Ask Sam letter


To Sam

How can I ask my mam to stop drinking as much as she is on the weekends?

my mam and dad always gets really drunk on a saturday night when im sleeping at my aunties, so i come home on a sunday and my dad is sober but my mam hasn't sober'd up yet and is still drunk. This gets really annoying because i now hate sundays as my mam is usually still drunk and because of that she carries on drinking in the afternoon and her excuse is that she's "only finishing the bottle off". My parents never get drunk during the week its always just on the weekend,theyre not alcoholics but i just hate Sundays now becasue my mam gets very annoying when drunk and she refuses to admit that shes drunk. When me and my sister's talk about it with her when she is sober she is very stubborn and refuses to believe that shes doing anything wrong. Is there anything that i could say to her to get her to understand how it's making me feel or am i just being too over dramatic?

Ask Sam


Hi there,

Sometimes adults do things that you might not like or that can upset you. This includes drinking alcohol, smoking, gambling or taking drugs. It can be really difficult if you have a parent with an alcohol problem or addiction, and you can see the impact they have on you, your family and themselves. It's okay to tell them how you feel about their behaviour, but it can help to accept that it’s their responsibility and you can’t control or change what they do.

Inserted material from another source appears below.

0.1254], ["Si", 0.1667, 0.6667, 0.1672], ["Si", 0.3333, 0.0, 0.1672], ["Si", 0.1667, 0.1667, 0.1672], ["Si", 0.3333, 0.5, 0.1672], ["Si", 0.5, 0.8333, 0.1672], ["Si", 0.5, 0.3333, 0.1672], ["Si", 0.6667, 0.6667, 0.1672], ["Si", 0.8333, 0.0, 0.1672], ["Si", 0.6667, 0.1667, 0.1672], ["Si", 0.8333, 0.5, 0.1672], ["Si", 0.0, 0.8333, 0.1672], ["Si", 0.0, 0.3333, 0.1672], ["C", 1.0, 0.5, 0.181], ["C", 0.1667, 0.8333, 0.181], ["C", 0.0, 0.0, 0.181], ["C", 0.1667, 0.3333, 0.181], ["C", 0.3333, 0.6667, 0.181], ["C", 0.3333, 0.1667, 0.181], ["C", 0.5, 0.5, 0.181], ["C", 0.6667, 0.8333, 0.181], ["C", 0.5, 1.0, 0.181], ["C", 0.6667, 0.3333, 0.181], ["C", 0.8333, 0.6667, 0.181], ["C", 0.8333, 0.1667, 0.181], ["Si", 1.0, 0.5, 0.2229], ["Si", 0.1667, 0.8333, 0.2229], ["Si", 0.0, 0.0, 0.2229], ["Si", 0.1667, 0.3333, 0.2229], ["Si", 0.3333, 0.6667, 0.2229], ["Si", 0.3333, 0.1667, 0.2229], ["Si", 0.5, 0.5, 0.2229], ["Si", 0.6667, 0.8333, 0.2229], ["Si", 0.5, 1.0, 0.2229], ["Si", 0.6667, 0.3333, 0.2229], ["Si", 0.8333, 0.6667, 0.2229], ["Si", 0.8333, 0.1667, 0.2229], ["C", 0.1667, 0.6667, 0.2368], ["C", 0.3333, 0.0, 0.2368], ["C", 0.1667, 0.1667, 0.2368], ["C", 0.3333, 0.5, 0.2368], ["C", 0.5, 0.8333, 0.2368], ["C", 0.5, 0.3333, 0.2368], ["C", 0.6667, 0.6667, 0.2368], ["C", 0.8333, 0.0, 0.2368], ["C", 0.6667, 0.1667, 0.2368], ["C", 0.8333, 0.5, 0.2368], ["C", 0.0, 0.8333, 0.2368], ["C", 0.0, 0.3333, 0.2368], ["H", 0.1667, 0.6667, 0.2605], ["H", 0.3333, 0.0, 0.2605], ["H", 0.1667, 0.1667, 0.2605], ["H", 0.3333, 0.5, 0.2605], ["H", 0.5, 0.8333, 0.2605], ["H", 0.5, 0.3333, 0.2605], ["H", 0.6667, 0.6667, 0.2605], ["H", 0.8333, 0.0, 0.2605], ["H", 0.6667, 0.1667, 0.2605], ["H", 0.8333, 0.5, 0.2605], ["H", 0.0, 0.8333, 0.2605], ["H", 0.0, 0.3333, 0.2605], ["O", 0.163, 0.8129, 0.6388], ["Y", 0.3036, 0.888, 0.6784], ["O", 0.9443, 0.0673, 0.9105], ["O", 0.6964, 0.4684, 0.6949], ["O", 0.827, 0.1622, 0.9639], ["O", 0.0889, 0.3805, 0.7426], ["Be", 0.6777, 0.4178, 0.7805], ["O", 0.7671, 0.5576, 0.7607], ["O", 0.7827, 0.7382, 0.822], ["O", 0.9869, 0.9859, 0.9629], ["Be", 0.9799, 0.2928, 0.8361], ["O", 0.6679, 0.3383, 0.963], ["Be", 0.9449, 0.7854, 0.8309], ["O", 0.9448, 0.2725, 0.8013], ["O", 0.9647, 0.5299, 0.7929], ["Be", 0.5013, 0.8749, 0.7254], ["Be", 0.0247, 0.6842, 0.655], ["O", 0.6779, 0.8319, 0.6451], ["Be", 0.509, 0.6998, 0.9528], ["Y", 0.3355, 0.2608, 0.7744], ["Y", 0.261, 0.3255, 0.857], ["O", 0.018, 0.9949, 0.6457], ["O", 0.6445, 0.3543, 0.8661], ["O", 0.3081, 0.6277, 0.6443], ["O", 0.6073, 0.0522, 0.825], ["O", 0.8625, 0.6867, 0.6434], ["O", 0.1763, 0.3336, 0.6421], ["O", 0.8555, 0.8416, 0.6901], ["O", 0.2628, 0.0465, 0.7054], ["Be", 0.5784, 0.4227, 0.7188], ["Y", 0.0647, 0.5455, 0.8706], ["O", 0.0022, 0.5033, 0.9613], ["O", 0.3549, 0.1552, 0.6426], ["O", 0.7315, 0.9132, 0.8719], ["Y", 0.3432, 0.5837, 0.7317], ["Y", 0.8396, 0.2239, 0.7576], ["Y", 0.1644, 0.062, 0.9295], ["Be", 0.9822, 0.7437, 0.8904], ["Be", 0.7231, 0.6495, 0.7398], ["O", 0.0485, 0.7713, 0.6853], ["O", 0.4673, 0.5345, 0.8641], ["O", 0.2898, 0.7714, 0.8816], ["Be", 0.6978, 0.8877, 0.7465], ["O", 0.1829, 0.8476, 0.9622], ["Y", 0.7736, 0.9884, 0.8228], ["O", 0.3533, 0.6749, 0.9645], ["O", 0.0371, 0.1469, 0.7045], ["O", 0.5588, 0.414, 0.8003], ["Be", 0.7765, 0.335, 0.8716], ["Be", 0.5087, 0.1554, 0.6542], ["O", 0.4727, 0.28, 0.7344], ["Be", 0.8835, 0.0488, 0.8791], ["Y", 0.1515, 0.4856, 0.7901], ["Y", 0.5276, 0.2006, 0.8307], ["O", 0.3299, 0.0149, 0.8526], ["O", 0.3665, 0.767, 0.7069], ["Be", 0.9286, 0.625, 0.7731], ["Be", 0.2584, 0.4803, 0.6598], ["O", 0.2641, 0.7048, 0.7719], ["O", 0.3297, 0.1734, 0.9623], ["Be", 0.2256, 0.0315, 0.8317], ["Y", 0.2088, 0.7026, 0.9317], ["O", 0.7926, 0.2255, 0.7102], ["Be", 0.6274, 0.0952, 0.7109], ["Y", 0.4827, 0.9143, 0.7861], ["Y", 0.9759, 0.2826, 0.9304], ["Y", 0.5866, 0.6431, 0.7902], ["Be", 0.1063, 0.3099, 0.7143], ["O", 0.5359, 0.774, 0.8186], ["O", 0.9623, 0.1553, 0.853], ["O", 0.5271, 0.7788, 0.7529], ["Y", 0.8145, 0.5052, 0.9339], ["O", 0.1297, 0.0679, 0.7651], ["O", 0.8254, 0.678, 0.9631], ["O", 0.5683, 0.5676, 0.7241], ["O", 0.6408, 0.303, 0.6407], ["Y", 0.2219, 0.1961, 0.6739], ["O", 0.649, 0.8321, 0.9662], ["Be", 0.9572, 0.8358, 0.6659], ["O", 0.0722, 0.9266, 0.8194], ["O", 0.9897, 0.5223, 0.6446], ["Y", 0.6579, 0.6381, 0.674], ["O", 0.1675, 0.3353, 0.9619], ["O", 0.0135, 0.6351, 0.9086], ["O", 0.0501, 0.7834, 0.7648], ["O", 0.4916, 0.4931, 0.6435], ["O", 0.8315, 0.183, 0.6443], ["O", 0.9564, 0.6875, 0.8556], ["O", 0.739, 0.0049, 0.773], ["O", 0.2936, 0.9601, 0.7873], ["Y", 0.8229, 0.0231, 0.6768], ["Y", 0.3453, 0.4513, 0.9273], ["Be", 0.8609, 0.3742, 0.8078], ["Y", 0.0281, 0.9226, 0.7271], ["O", 0.1496, 0.4372, 0.8387], ["O", 0.4846, 0.002, 0.6418], ["O", 0.7873, 0.806, 0.7489], ["O", 0.2642, 0.2582, 0.9012], ["O", 0.807, 0.6855, 0.9016], ["Be", 0.2021, 0.8052, 0.7731], ["Be", 0.1264, 0.9476, 0.7859], ["Be", 0.4336, 0.1286, 0.7188], ["O", 0.8725, 0.3613, 0.8437], ["O", 0.8553, 0.3516, 0.9005], ["O", 0.3012, 0.1997, 0.8232], ["O", 0.7149, 0.2988, 0.7878], ["O", 0.5056, 0.0276, 0.7374], ["O", 0.5294, 0.1357, 0.6887], ["Be", 0.253, 0.8975, 0.8758], ["O", 0.35, 0.4754, 0.776], ["O", 0.6623, 0.9507, 0.712], ["Y", 0.4936, 0.756, 0.8703], ["O", 0.1308, 0.8995, 0.8956], ["Y", 0.8011, 0.3625, 0.6745], ["Y", 0.7925, 0.845, 0.9305], ["Y", 0.6975, 0.5813, 0.8602], ["O", 0.503, 0.5393, 0.9639], ["O", 0.1746, 0.4864, 0.9076], ["O", 0.5159, 0.7009, 0.918], ["O", 0.2465, 0.4193, 0.6937]]}, "definitions": "The barrier for holes is the channel's valence edge less the insulator's, and that for electrons is the insulator's conduction edge less the channel's. By our own rule, the glass's valence edge passes over one filled level for every 20 anions, which in oxides usually puts it 0.2 to 0.7 eV under the highest, and with nitrogen can put it further. Its conduction edge passes over up to as many empty levels that are spread over fewer than ten atoms.", "run_times": ["r²SCAN and HSE06 on the channel's crystal (8 atoms): 8 s on 16 vCPUs (Intel Xeon).", "melt, quench and vibrations of the glass with PET-MAD, 6 runs (117 atoms): 1,626 to 2,444 s each on 4 vCPUs (AMD EPYC).", "r²SCAN relaxation of the glass in the DFT code, 6 runs (117 atoms): 111 to 686 s each on 16 vCPUs (AMD EPYC, Intel Xeon).", "levels of the glass in the DFT code, once with HSE06 and twice with dielectric-dependent PBE0, 6 runs (117 atoms): 167 to 436 s each on 16 vCPUs (AMD EPYC, Intel Xeon).", "melt and quench of the insulator on the channel with PET-MAD, 10 runs (288 atoms): 815 to 1,579 s each on 16 vCPUs (AMD EPYC, Intel Xeon).", "r²SCAN relaxation of the stack in the DFT code, 10 runs (384 atoms): 154 to 683 s each on 16 vCPUs (AMD EPYC, Intel Xeon)."]}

Alcohol isn't a problem for most people and families. It's possible for people to drink responsibly and for it to effect their lives or health. Drinking can become a problem when it begins to affect other parts of someone's life, like work or school, or when it starts to affect their personality. It can also be a problem if it affects people around them, like their family. Or if they can't stop drinking on their own and need support from others. If that’s happening, someone could be an alcoholic and needs help to be able to change. If you think anyone you know has an alcohol problem then Alateen might be a place to look for help.

As you feel like your mum isn't an alcoholic it would be a good idea to focus on how her drinking makes you feel and how it affects you. She might respond better to hearing about your feelings, rather than talking about her actions. If you focus on the impact this has on you it can help her to understand what she would need to change for things to be better.

Talking face to face is usually the best way of getting through difficult conversations. You can practice what you want to say beforehand by either talking to mirror, practising with a friend or calling Childline. Our counsellors would be happy to have this conversation with you so that you feel more prepared when it comes to doing it for real.

If you don't think you can manage a face to face conversation, writing down what you want to say in a letter can work too.

I hope this has helped, thanks for sharing.